::: Excerpt :::
Weldon said that he went public with the information to silence Democratic
criticism of the Bush administration, but not to blame former President Bill
Clinton.

The debate over intelligence failures heated up in the last week after it
was revealed that an FBI agent had sent a memo in July 2001 warning that
Middle Eastern men with ties to Usama bin Laden's Al Qaeda network were
training at flight schools.

The memo, it was revealed, was ignored by higher-ups in the bureau, who
claimed that they were too overwhelmed with the U.S.S. Cole bombing and
other investigations to conduct a search of all U.S. flight schools.

The debate, however, took a political turn last week, with some members
calling for the creation of an independent commission to investigate whether
the Bush administration failed to act on warnings. Already, a joint
House-Senate intelligence panel is investigating intelligence failures
within the law enforcement agencies.

Senate Majority Leader Tom Daschle, D-S.D., and Sen. John McCain, R-Ariz.,
have said that an independent commission, composed of experts who have an
understanding of intelligence matters, would be able to take a more
objective look at the U.S. intelligence community, and perhaps feel free to
propose more radical changes.
:::
### [What is expected]
According to the excerpt on intelligence failures, in what month and year did an FBI agent send the memo about men training at flight schools?
::: Records provided :::
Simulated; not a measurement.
{"formula": "BaTiO3", "space_group": "P4mm", "property": "point defect", "of": {"defect": "Zr on Ti's site"}, "method": {"name": "HSE06 supercell at one k-point, with the atoms relaxed from where r²SCAN left them after a search in PBEsol, and corrected for its size, with r²SCAN's changes of energy in a larger supercell of 130 atoms", "program": "VASP 6.6.1, with our DFT code for the band gap and the permittivities, and pydefect 0.10.1 for the correction", "known_error": "Twelve levels of V to Ni in five semiconductors, none an oxide or halide, lay 0.2 eV too near the valence band on average and up to 0.75; those tests had no larger supercell, no relaxation in the hybrid and no 4d or 5d guest. This method failed a later check on impurities of many sorts, though it would have passed without the cases in Ge. It missed 11 of 52 measured levels, and we allowed at most a fifth. With each missed one put at a band edge, it was off by 17% of the gap on average, and a guess of mid-gap by 24%. That leaves out 54 more, which it hadn't settled or hadn't been run for. Of the 33 in hosts other than Ge it missed 2, and was off by 9%, against that guess's 24%."}, "notes": ["Charges from +2 to −2 were calculated, in a supercell of 60 atoms whose images lie 9.8 Å apart. There, at one mean-value k-point, away from Γ, VASP relaxed 21 defect structures with PBEsol, and then, with r²SCAN, the best at each charge that the defect held. A relaxation stops, often at its first step in the second functional, once it is predicted to gain under 4 meV more in the first or 8 meV in the second, and that gain is counted. One that runs out of steps may have up to 50 meV left. The size correction (after Kumagai and Oba) uses a static permittivity taken as 21 to over 200 by axis. In our DFT code's perturbation theory with r²SCAN a polar vibration is imaginary, at 129i cm⁻¹, so the crystal has no static permittivity of its own, and that vibration is taken as real and very soft.", "Where Zr has a partly filled d or f shell, its levels are less sure, since its starting structures and spins come from semilocal functionals, and a hybrid too can misplace such a shell.", "An electron that might trap itself beside it wasn't sought. Only the nearest neighbours are listed, so longer bonds may be left out.", "In such a compound of Ti, HSE06's gap may be too wide as well as too narrow, and the levels' depths err with it.", "The remaining notes are on the crystal's structure and ground state.", "The gap in r²SCAN is typically 20 to 30% too narrow, by our tests."], "caution": "Some of these results are doubtful; see the notes after them.", "values": {"host_band_gap_eV": 3.35, "stable_charges": null, "transition_levels": [{"charges": "+1/0", "above_valence_band_eV": null, "below_conduction_band_eV": null}]}, "structure": {"cell": {"a": 3.972, "c": 4.113}, "sites": [["Ba", "1a", 0, 0, 0], ["Ti", "1b", 0.5, 0.5, 0.4819], ["O", "1b", 0.5, 0.5, 0.0391], ["O", "2c", 0.5, 0, 0.5222]], "relaxed_in": "r²SCAN", "starting_structure": "a measured one from the Crystallography Open Database"}, "ground_state": {"method": "r²SCAN", "program": "our DFT code", "energy_above_hull_meV_per_atom": 0, "magnetic_order": "none"}, "notes_on_the_results": {"notes": ["By its imaginary polar vibration the perfect crystal would distort at 0 K, and these numbers are for the undistorted form.", "VASP then relaxed the perfect cell and three of the defect's structures in HSE06, on the same lattice. The perfect cell's atoms moved by up to 0.02 Å, which gained 0.09 eV, and the defect's structures were given the same moves beforehand. The valence-band top is the perfect cell's highest level, moved by r²SCAN's step from its k-point to the true top. The gap of 3.35 eV is HSE06's by our DFT code on r²SCAN's structure, plus the 0.04 eV by which relaxing widened it at the cell's k-point.", "The study in r²SCAN has these doubts. A hole traps itself beside it by 0.25 eV, and in the perfect crystal by perhaps 0.20 eV, so the defect hardly binds it, and the energy and levels at a charge of +1 aren't counted. The hybrid started only from its structures, so a level beside a charge of +1 isn't settled here either.", "With r²SCAN, VASP also relaxed the states that are stable or nearly so in a larger supercell, of 130 atoms whose images lie 12.6 Å apart, and corrected them likewise. That changed their energies by −0.08 eV at +1 and −0.01 eV at 0. HSE06 wasn't run in that cell, and its energies at those charges are given the same changes.", "As the Fermi level rises through the gap, the defect's charge seems to go from +1 to 0. (+1/0) isn't settled, and came out 0.22 eV above the valence-band top and 3.13 eV below the conduction-band bottom. No negative state was found to be stable in the gap.", "Counting from the valence-band top, the study from r²SCAN's energies, in HSE06's gap of 3.31 eV on r²SCAN's structure, has (+1/0) at 0.25 eV. That study's energy at a charge of +1 isn't plain r²SCAN's, whose self-interaction tends to spread a carrier. The trapped hole's energy is taken from its orbital, as calculated in the same structure without that carrier. Not all of that study's levels are settled.", "At a charge of 0, it has 6 O at 2.02 to 2.22 Å, where Ti had 6 O at 1.79 to 2.32 Å. At a charge of +1, with one unpaired electron and 62% of the atoms' spin on one O, it has 6 O at 2.02 to 2.21 Å, where Ti had 6 O at 1.79 to 2.32 Å.", "At a charge of +2 it can rearrange, but the best such structure that was found misses being stable by 0.57 eV where it comes nearest: it has 6 O at 1.96 to 2.24 Å, where Ti had 6 O at 1.79 to 2.32 Å, and lies 0.3 Å off the site, and one O atom has moved 1.3 Å off its site, and two O have formed a bond of 1.47 Å.", "The defect's own relaxation in HSE06 gained 0.04 eV at +2, 0.05 eV at +1 and 0.02 eV at 0.", "The following capture's numbers are only for information, and aren't settled, since its level isn't. At a charge of +1 the defect can capture an electron from the conduction-band bottom, which frees 3.13 eV. The atoms then move, by 1.9 amu^½ Å in mass-weighted distance, and give 0.92 eV to phonons, so the emission peaks at 2.21 eV. Of that relaxation, 0.29 eV is the correction for the cell's size, mostly for the ions' polarisation beyond it. The motion and its forces are only those within the cell. By the forces that set off that motion, the phonons' mean energy is 59 meV, and so the Huang–Rhys factor is 16. That makes the band 0.55 eV wide at half its height in the cold, and 0.61 eV at 300 K. The two states' parabolas cross 1.3 eV up, which is the classical barrier to capture without light. Any error in HSE06's gap passes into these energies.", "Another form of this crystal is 2 meV per atom lower, so this one may be unstable to a distortion that this supercell can't hold.", "This defect has settled charges or levels only in r²SCAN, so no other functional confirms them."]}, "run_times": {"this_property": ["Our DFT code, r²SCAN single point (5 atoms, 128 k-points): 5 s on 4 vCPUs (AMD EPYC).", "Our DFT code, HSE06 single point (5 atoms, 128 k-points): 11 s on 16 vCPUs (AMD EPYC).", "Our DFT code, r²SCAN single point with band energies (5 atoms, 250 k-points, bands at 4 k-points): 5 s on 4 vCPUs (AMD EPYC).", "Our DFT code, r²SCAN DFPT Γ-point phonons, permittivity and Born charges with their ground state (5 atoms, 250 k-points, further k-points of its own for the field's response): 31 s on 4 vCPUs (Intel Xeon).", "pydefect, finite-size charge corrections, 28 runs: 2 to 8 s each on 4 vCPUs, summing to 67 s.", "Its runs, timed or not, include those on the perfect crystal, and the semilocal search for the defect's structures."]}}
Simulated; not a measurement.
{"formula": "Ba2Ca2Bi2S", "space_group": "I4/mmm", "property": "dielectric response", "method": {"name": "r²SCAN perturbation theory for the field, and r²SCAN+rVV10 finite displacements for the vibrations, at 0 K", "program": "dft", "known_error": "In our tests against measurements, in r²SCAN, electronic permittivities of main-group and closed-shell compounds were typically 4% too high (65 crystals), and static ones from 20 to 40 were 16% off (20, mostly measured at room temperature)."}, "notes": ["In our tests on crystals that have gaps under 1.5 eV and no Pb or Bi, the electronic permittivity was up to 40% off.", "The indices and the reflectance, at normal incidence, hold well below the gap and above the vibrations, and the polarisability is by Clausius and Mossotti's relation. A single permittivity is a mean over directions, and the single index and the reflectance follow from the mean electronic permittivity. The principal indices are listed lowest first, and the birefringence is their spread.", "Tensors have x along a and y in the plane of a and b, and a Born tensor is that of the atom at its site's listed position, with a row for each direction of the field.", "The listed frequencies are harmonic, at Γ and transverse, with each degenerate set given once. Stability away from Γ wasn't calculated.", "The remaining notes are on the crystal's structure and ground state.", "The ground state's two gaps alone don't show whether spin–orbit coupling has inverted the bands.", "Without spin–orbit coupling, the gap in r²SCAN+rVV10 of a compound of Pb, Bi or Po can be far wider than the real one, as it is in PbTe and Bi₂Te₃.", "With spin–orbit coupling a gap in r²SCAN+rVV10 is usually too narrow, unless the bands are inverted, so it needn't be nearer the real one than the gap without."], "caution": "Some of these results are doubtful; see the notes after them.", "values": {"static_permittivity": 23.8, "electronic_permittivity": 9.41, "ionic_permittivity": 14.4, "refractive_index": 3.07, "principal_refractive_indices": [2.913, 3.143, 3.143], "birefringence": 0.23, "reflectance_below_the_gap": 0.258, "electronic_polarisability_Å3_per_formula_unit": 44.3, "static_permittivity_tensor": [[27.3, 0, 0], [0, 27.3, 0], [0, 0, 16.8]], "electronic_permittivity_tensor": [[9.88, 0, 0], [0, 9.88, 0], [0, 0, 8.49]], "born_charges_e": [{"site": "Ba", "mean": 2.61, "tensor": [[2.66, 0, 0], [0, 2.66, 0], [0, 0, 2.51]]}, {"site": "Ca", "mean": 2.32, "tensor": [[2.87, 0, 0], [0, 2.13, 0], [0, 0, 1.97]]}, {"site": "Bi", "mean": -3.36, "tensor": [[-3.49, 0, 0], [0, -3.49, 0], [0, 0, -3.09]]}, {"site": "S", "mean": -3.14, "tensor": [[-3.33, 0, 0], [0, -3.33, 0], [0, 0, -2.76]]}], "infrared_active_frequencies_cm-1": [52, 83, 89, 142, 153, 191, 378], "permittivity_that_each_adds": [7.25, 2.0, 2.97, 1.01, 0.17, 0.62, 0.36], "other_optical_frequencies_cm-1": [46, 66, 75, 97, 100], "highest_polar_longitudinal_frequency_cm-1": 389}, "structure": {"cell": {"a": 5.262, "c": 18.176}, "sites": [["Ba", "4e", 0, 0, 0.173], ["Ca", "4c", 0, 0.5, 0], ["Bi", "4e", 0, 0, 0.373], ["S", "2a", 0, 0, 0]], "relaxed_in": "r²SCAN+rVV10", "starting_structure": "a calculated one from the Alexandria database"}, "ground_state": {"method": "r²SCAN+rVV10", "program": "dft", "energy_above_hull_meV_per_atom": 0, "magnetic_order": "none"}, "notes_on_the_results": {"notes": ["Of the 14.4 that the ions add to the mean permittivity, 7.25 comes from the vibration at 52 cm⁻¹ (kinetic energy 65% Ba and 31% Bi), 2.97 from that at 89 cm⁻¹ (75% Ca and 16% Bi) and 2.00 from that at 83 cm⁻¹ (47% Bi and 45% Ba). The polar vibrations' mean frequency, weighted by what each adds and taken over inverse squares, is 65 cm⁻¹.", "The lowest optical vibration's kinetic energy is 78% Bi and 22% Ba, and the highest one's 53% S and 47% Ca.", "Spin–orbit coupling more than halves the gap in r²SCAN+rVV10, so these values, which leave it out, may be far off.", "The structure's symmetry forbids piezoelectricity."]}, "run_times": {"this_property": ["r²SCAN+rVV10 finite-difference Γ-point phonons with their ground state (7 atoms, 147 k-points): 2.6 min on 16 vCPUs (AMD EPYC).", "r²SCAN DFPT permittivity and Born charges with their ground state (7 atoms, 147 k-points, 1,872-point k-mesh for the field's response in a reduced basis): 16 min on 16 vCPUs (AMD EPYC).", "Together these used 5.0 vCPU-hours."]}}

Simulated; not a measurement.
{"formula": "MnAl2O4", "space_group": "Imma", "property": "relaxed structure and formation energy", "method": {"name": "r²SCAN+U (U = 1.7 eV on Mn)", "program": "dft", "known_error": "On oxides and halides with a U in our tests, it missed measured formation enthalpies by 0.03 eV per atom and volumes by 1% on average. Its competing phases and elements may have used any of our builds. Put on one zero, their energies agreed within 0.13 meV per atom in nine of ten, but about one magnetic run in fifty ended in another state."}, "notes": ["A learned potential took the relaxation's first steps, and DFT finished it. No distortion of lower symmetry was looked for, except any that an order of spins or orbitals brings, so the crystal may be unstable against one.", "The hull is built from a list of measured and predicted phases of these elements, in the same method. Most of those were relaxed by a learned potential and then loosely by DFT, which in a few left the potential's cell as it was.", "The energies of the metals with a U, and of O₂, F₂ and Cl₂, each have a shift that is fitted to measured formation enthalpies.", "A label such as Al1 counts that element's sites, in the structure's order.", "The formation energy is relative to Mn's fitted energy, fcc Al and O₂'s fitted energy.", "Its gap is called direct or indirect in the zone of the magnetic cell, which is twice as large as the crystal's primitive cell and folds its bands.", "In our tests on oxides of divalent Mn or Ni, the gap in r²SCAN with a U was mostly too narrow, by up to 1.8 eV.", "r²SCAN+U can choose the wrong magnetic order, or give one to a crystal that really has none."], "values": {"formation_energy_eV_per_atom": -2.899, "energy_above_hull_meV_per_atom": 125, "band_gap_eV": 2.24, "gap_is_direct": true, "least_direct_gap_eV": 2.24, "density_g_per_cm3": 4.16, "volume_Å3_per_atom": 9.86, "magnetic_order": "antiferromagnetic", "kind_of_order_is_decided_in_this_method": true, "net_moment_μB_per_formula_unit": 0.0, "dimensions_of_bonding": 3, "is_polar": false, "nearest_neighbours_Å": {"Al–O": 1.78, "Mn–O": 2.1}, "neighbours": {"Mn": "6 O (4 at 2.10 and 2 at 2.14 Å) and 2 Mn at 2.84 Å [MnO₆ octahedron, angles 84 to 96°]", "Al1": "6 O (2 at 1.89 and 4 at 1.99 Å) [AlO₆ octahedron, angles 85 to 95°]", "Al2": "4 O (2 at 1.78 and 2 at 1.84 Å) [AlO₄ tetrahedron, angles 104 to 111°]", "O1": "2 Al at 1.78 and 1.89 Å (130° apart) and 2 Mn at 2.10 Å", "O2": "3 Al (1 at 1.84 and 2 at 1.99 Å) and 1 Mn at 2.14 Å"}, "shortest_distances_of_other_pairs_Å": {"Mn–Al": 2.91, "Al–Al": 2.94}, "lowest_mixture_of_other_formulas": [{"formula": "Al2O3", "space_group": "R-3c", "share_of_atoms": 0.714, "formation_energy_eV_per_atom": -3.397, "structure_is_from": "the Materials Project"}, {"formula": "MnO", "space_group": "Fm-3m", "share_of_atoms": 0.286, "formation_energy_eV_per_atom": -1.97, "structure_is_from": "the Materials Project"}], "energy_above_that_mixture_meV_per_atom": 90}, "measured": ["Measured on MnAl2O4 (galaxite, Fd-3m): density 4.077 g/cm³.", "Measured on MnAl2O4 (galaxite, Fd-3m): density 4.078 g/cm³ (X-ray density).", "Measured on MnAl2O4 (spinel, Fd-3m): density 4.08 g/cm³ (X-ray density).", "Measured on MnAl2O4 (Fd-3m): formation enthalpy -2100 kJ/mol (298 K).", "Measured on MnAl2O4 (Fd-3m): formation enthalpy -2100 kJ/mol (298 K, thermochemical tables)."], "structure": {"cell": {"a": 5.682, "b": 5.88, "c": 8.263}, "sites": [["Mn", "4c", 0.25, 0.25, 0.25], ["Al", "4a", 0, 0, 0], ["Al", "4e", 0, 0.25, 0.6381], ["O", "8h", 0, 0.0119, 0.7714], ["O", "8i", 0.236, 0.25, 0.9915]], "relaxed_in": "r²SCAN+U (U = 1.7 eV on Mn)", "before_relaxation": {"source": "a guess, made by putting other elements into another crystal's structure, and relaxing or resizing it with learned potentials", "space_group": "Imma", "cell": {"a": 5.72, "b": 5.864, "c": 8.222}, "sites": [["Mn", "4c", 0.25, 0.25, 0.25], ["Al", "4a", 0, 0, 0], ["Al", "4e", 0, 0.25, 0.6374], ["O", "8h", 0, 0.0114, 0.7708], ["O", "8i", 0.2357, 0.25, 0.9904]]}}, "notes_on_the_results": {"notes": ["Through its 6 O, Mn shares edges with 2 Mn and 4 Al, and corners with 6 Al. Through its 6 O, Al1 shares edges with 4 Mn and 2 Al, and corners with 6 Al (Al–O–Al 125 to 130°). Through its 4 O, Al2 shares corners with 6 Mn and 6 Al (Al–O–Al 125 to 130°).", "The crystal lies 125 meV per atom above another structure of this formula, one from the Materials Project in space group Fd-3m. That structure has a formation energy of −3.024 eV per atom and 9.9 Å³ per atom, and is listed with 14 atoms in its primitive cell. On its own mesh of k-points, that structure's gap is 3.7 eV in r²SCAN+U (a full calculation may find another magnetic order, and a gap that differs by about 1 eV). The Materials Project or the COD lists a sample in that space group.", "The relaxed crystal is itself among the listed phases, one built by analogy with a form of NiAl₂O₄.", "Occupations of the d shells' natural orbitals, out of 1 for each spin, with U = 1.7 eV on Mn: Mn, majority 1.00, 0.99 × 4 and minority 0.11 × 2, 0.04, 0.03 × 2."]}, "run_times": {"relaxation_and_ground_state": ["The learned potential PET-OMat, first guess at the structure, which DFT may not use (14 atoms): 10 s on 4 vCPUs (AMD EPYC).", "r²SCAN+U single point, 11 runs (spin-polarised): from 8 s (14 atoms, 48 k-points, light settings) to 16 s (28 atoms, 32 k-points, light settings) on 4 vCPUs (AMD EPYC), summing to 2.0 min.", "r²SCAN+U single point, 2 runs (spin-polarised): 7 s (14 atoms, 300 k-points) and 13 s (28 atoms, 150 k-points) on 16 vCPUs (AMD EPYC).", "r²SCAN+U relaxation, 2 runs (spin-polarised, 5 steps): 13 s (14 atoms, 4×4×4 k-mesh) and 13 s (28 atoms, 36 k-points) on 16 vCPUs (AMD EPYC).", "r²SCAN+U single point with band energies, 2 runs (28 atoms, 150 k-points, spin-polarised): 18 s (bands at 4 k-points) and 23 s (bands at 72 k-points) on 16 vCPUs (AMD EPYC).", "Together these used 32 vCPU-minutes."]}}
:::
### [Result below]
July 2001